Full season TAD (the control)
3 in 2 from about 1-Mar
3 in 2 from about 1-Dec
Full season 3 in 2
The impact on milk production, body condition, animal behaviour, pasture production and grazing management will be measured.

Year two

The project will expand to piloting 3-in-2 on commercial farms, including measures to evaluate the effects on people of moving to a 3-in-2 milking system.

Different milking intervals will also be investigated. For example, 3in2 started as 16-16-16 but this has a night milking associated with it. It has evolved to 14-16-18 and now to 12-18-18 (which will be tested in the farmlets).

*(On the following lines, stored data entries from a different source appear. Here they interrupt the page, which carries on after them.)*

formula & space group & case & functional & remark & result \\
\hline
Cu5PO4Te & P4/nmm & - & DFT-HSE06 & - & computed band gap 1.99 eV \\
Mg4Pd3Cd & R-3m & at the lattice parameters of Mg4Pd3Zn & DFT-r2SCAN & - & K_0 107 GPa \\
β-O & R-3m & -2% biaxial strain in the (0001) plane & r²SCAN+D3(BJ)+SOC & - & magnetization M 1.00 μB per atom \\
CoNi2Zn & P4/mmm & - & DFT-PBEsol & - & volume 11.0 Å3/atom \\
TiNi2In & P4/mmm & - & PET-OMat-S (machine-learned potential) & - & minimum optical phonon frequency ω_min at the Γ point (imaginary modes negative) 106.5 1/cm \\
CuAlTe2 & Pm & - & DFT (LDA) & - & hole effective mass (harmonic mean over directions) 0.295 m0 \\
Pt2Ir3Al5 & P4/mmm & - & mBEEF & doubtful: it includes the strain energy of another functional's geometry & enthalpy of formation -1.10 eV per atom \\
Lu2Cu2SrPbS6 & Amm2 & -1.5% uniaxial strain along [100] & HISS & - & computed band gap 2.98 eV \\
Ca2AlNbO6 & Fm-3m & - & SevenNet-l3i5 (machine-learned potential) & - & K_0 176 GPa \\
Ca3Al3Sn2VO14 & P321 & - & DFT-HSE06 & - & computed band gap 3.30 eV \\
LaZrAgN & Cmcm & (100) in-plane biaxial strain of +2% & SCAN & - & near-Fermi-level density of states (DOS, window half-width ≈ 0.2 eV) 0.517 states/eV per atom \\
PtCuF4 & Immm & - & WC & - & volume 13.0 Å3/atom \\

Calculated properties

Calculations on LiAgO2 (lithium silver oxide) (space group C2/m) with r²SCAN yield a first-stage gravimetric O2 release capacity of 3.6 %.

Calculations on Sr2CoO4 (strontium cobalt oxide) (space group I4/mmm) with r²SCAN+U yield a first-stage gravimetric O2 release capacity of 1.9 %.

Calculations on Gd2CrO6 (gadolinium chromium oxide) (space group I-42m) with r²SCAN yield a first-stage gravimetric O2 release capacity of 5.2 %.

Simulation summary

## Al$_2$BGaP$_4$ (space group P3m1, no. 156)
HSE06 hybrid DFT results
calculated electronic band gap: 1.55 eV

## Sb$_2$Zn (space group Immm, no. 71)
HSE06 hybrid DFT results
calculated electronic band gap: 0.00 eV

## CaSnCl4 (space group C2/m)
r2SCAN meta-GGA results
calculated electronic band gap: 3.25 eV

## MnAu (space group P4/mmm)
DFT (PBEsol) results
calculated electronic band gap: 0.00 eV
lab value: MnAu (phase not stated): band gap = 0 eV (metallic, no gap)

## Au$_3$KNa$_2$P$_2$ (space group R-3m, no. 166)
WC results
calculated electronic band gap: 0.30 eV

## ordered Ba$_{0.8}$Ca$_{0.2}$Te (space group R-3m, no. 166), with the lattice vectors of Ba$_4$SrTe$_5$
DFT (PBEsol) results
calculated electronic band gap: 1.42 eV

## Ga$_2$MgSe$_4$ (space group Fd-3m, no. 227), with the lattice vectors of MgSc$_2$Se$_4$
r2SCAN meta-GGA results
calculated electronic band gap: 0.87 eV
lab value: unstrained Ga2MgSe4 (defect chalcopyrite-like, tetragonal, I-4): band gap = 2.96 eV (powder, 300 K, UV-Vis-NIR diffuse reflectance)

## CuCdGaS3 (space group Cm), -1.5% biaxial strain in the (001) plane
PBE0 results
calculated electronic band gap: 2.15 eV

## AlCaCuY (space group F-43m, no. 216)
HSE06 hybrid DFT results
calculated electronic band gap: 0.00 eV

## Br$_6$KSr$_2$Tl (space group R3, no. 146)
HSE06 hybrid DFT results
calculated electronic band gap: 5.15 eV

## LaRhScSi$_2$ (space group I-4m2, no. 119)
HSE06 hybrid DFT results
calculated electronic band gap: 0.00 eV

## AsI$_5$Sn$_4$ (space group C2/m, no. 12)
DSH results
calculated electronic band gap: 0.77 eV

## ordered Mg$_{0.2}$Zn$_{0.8}$S$_{0.8}$Te$_{0.2}$ (space group R3m, no. 160)
HSE06 hybrid DFT results
calculated electronic band gap: 1.25 eV

## ZrGe2 (space group P21/m)
HISS+SOC results
calculated electronic band gap: 0.00 eV
lab value: ZrGe2 (oC12 (ZrSi2), Cmcm): band gap = 0 eV (a metal, no gap)

## Se$_8$Sn$_3$V (space group P2/m, no. 10)
HSE06+D3(BJ) results
remark: doubtful: it relaxed to a cell whose proportions differ from the given one's by over 8%
calculated electronic band gap: 0.00 eV

## Zr6Al3CN2 (space group C2/m)
WC results
calculated electronic band gap: 0.00 eV

## BaO$_2$Zn (space group P3$_1$21, no. 152), -3% strain along the [1-100] axis, no transverse cell relaxation
HSE06 hybrid DFT results
calculated electronic band gap: 4.04 eV

## CaO$_6$Sc$_2$Sn (space group R3, no. 146), with the lattice vectors of CaY$_2$SnO$_6$
r2SCAN meta-GGA results
calculated electronic band gap: 3.67 eV

## Lu$_2$O$_7$Ti$_2$ (space group C2/m, no. 12)
DFT (PBEsol) results
calculated electronic band gap: 3.66 eV

## C$_2$Ge$_2$Sn (space group Imm2, no. 44)
HSE06 hybrid DFT results
calculated electronic band gap: 0.00 eV

## 2H-CuO$_2$Y
DD-RSH-CAM results
calculated electronic band gap: 5.03 eV
lab value: CuO2Y (phase not stated): optical gap = 3.5 eV

## AlInSe$_3$ (space group C2/m, no. 12), under 6 GPa pressure
rVV10 results
calculated electronic band gap: 0.16 eV

## K2MgGeSe4 (space group I-42m)
DFT (PBEsol) results
calculated electronic band gap: 1.85 eV

## Sc2RuNi (space group Fm-3m)
SOGGA11 results
calculated electronic band gap: 0.00 eV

Simulation summary

[mBJ] GeIn₂O₇Si (Cm, monoclinic): calculated Eg^dir = 4.398 eV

{"compound": "GaNiFeMn", "space_group": "F-43m", "system": "at 2.5 GPa", "method": "SCAN", "computed band gap [eV]": 0.00}
{"compound": "GaInSTe2", "space_group": "Cc", "method": "DFT (PBEsol)", "remark": "doubtful", "static permittivity": 13.4}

Ti9Ta3Sn3C8Bi3 (Pm) by r2SCAN meta-GGA -> E_form -0.70 eV atom⁻¹
TaTi2O2N (P3121) by r2SCAN meta-GGA -> E_form -2.30 eV atom⁻¹
Th2C (R-3m) by r2SCAN+D4 -> E_form -0.27 eV atom⁻¹
Bi2Ni9S8 (P4/mmm) by r2SCAN meta-GGA -> E_form -0.40 eV atom⁻¹
InBiLa2N2 (P63mc) by HSE06 hybrid DFT -> E_form -0.83 eV atom⁻¹
Ca6Br2O12 (P-1) by r2SCAN+rVV10 -> E_form -2.00 eV atom⁻¹
Sc2Lu5Gd3H10O10 (P-4m2) by HSE06 hybrid DFT -> E_form -2.31 eV atom⁻¹
Y5Ni2Sb (I4/mcm) by r2SCAN meta-GGA -> E_form -0.55 eV atom⁻¹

DFT results

Calculations on the (210) surface of ordered InSb$_{0.25}$As$_{0.75}$ (space group P$\bar{4}$3m, #215) with r²SCAN+rVV10 yield a surface energy of 0.79 J/m2.
Calculations on LiSbTeO$_{6}$ (space group R3, #146) with r²SCAN yield a formation energy of -1.44 eV/atom.
Calculations on AuAs$_{2}$ (space group C2/c, #15) with r²SCAN with the coupling to phonons yield a Sommerfeld coefficient γ in r2SCAN of 4.89 mJ/(mol K²).
Calculations on ThHf$_{2}$N$_{4}$ (space group Cmcm, #63) with r²SCAN+rVV10 yield a shear modulus of 133 GPa and a Young's modulus of 334 GPa.
With r²SCAN, we obtain for Ni$_{7}$GaAs$_{2}$ (space group I4/mmm, #139) a formation energy of -0.25 eV/atom.
Calculations on SrBi4S7 (space group Cm) with r²SCAN+rVV10 yield a volume of 26.4 Å³/atom.
With r²SCAN+rVV10, we obtain for Hg$_{3}$ZrS$_{2}$Cl$_{6}$ (space group P2$_{1}$/c, #14) a magnetic moment of 0.00 μB/atom.
With r²SCAN+D4, we obtain for TiTaSe$_{4}$ (space group P2/m, #10) a calculated band gap of 0.00 eV.
Calculations on Au2V2O7 (space group P-1) with r²SCAN+U yield a density of 5.79 g/cm³ and an energy above competing phases of 81 meV/atom.
With r²SCAN, we obtain for Na$_{2}$CdIn (space group F$\bar{4}$3m, #216) (spin-orbit: if heavy) a phonon-limited resistivity at 300 K along the best direction in r2SCAN, with any correction for spin-orbit coupling of 16.41 μΩ cm, a ratio of the highest to the lowest resistivity by direction in r2SCAN, with any correction for spin-orbit coupling of 1.00, a phonon-limited resistivity at 77 K by Ziman's formula in r2SCAN, with any correction for spin-orbit coupling of 3.59 μΩ cm, a rise of the phonon-limited resistivity with temperature at 300 K in r2SCAN, with any correction for spin-orbit coupling of 0.342 % per K, a Drude lifetime of the electrons at 300 K in r2SCAN, with any correction for spin-orbit coupling of 10.9 fs and a plasma energy in r2SCAN, with any correction for spin-orbit coupling of 5.22 eV.
Calculations on MnReF$_{6}$ (space group R$\bar{3}$, #148) with r²SCAN+U yield a density of 5.20 g/cm³ and an energy above competing phases of -51 meV/atom.
Calculations on Ba$_{2}$Ca$_{2}$Bi$_{2}$S (space group I4/mmm, #139) with HSE06 yield a formation energy of -1.48 eV/atom.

But can 10-19-19 be done, or even extending out to 21hr intervals so two milkings can be completed on mon-wed-fri and one milking on tue-thu-sat and sun?

Year three

The focus will be on modelling to predict outcomes in different flexible milking scenarios, like what if a farmer wanted to go once-a-day over calving (to reduce work at a busy time) then go twice-a-day through peak lactation, then 3-in-2 through mid-lactation and once-a-day near dry off.

Key goals of the project include:

Farmers and advisors will have the confidence to adopt, optimise, and support the use of 3-in-2 milking
Enhanced wellbeing (less hours spent working on farm and greater flexibility)
Increased economic sustainability of farming businesses using 3-in-2 milking (through people and cow health).
Dairy farmers will be provided with results from the project regularly and resource will be developed to help farmers successfully adopt more strategic use of 3-in-2 milking.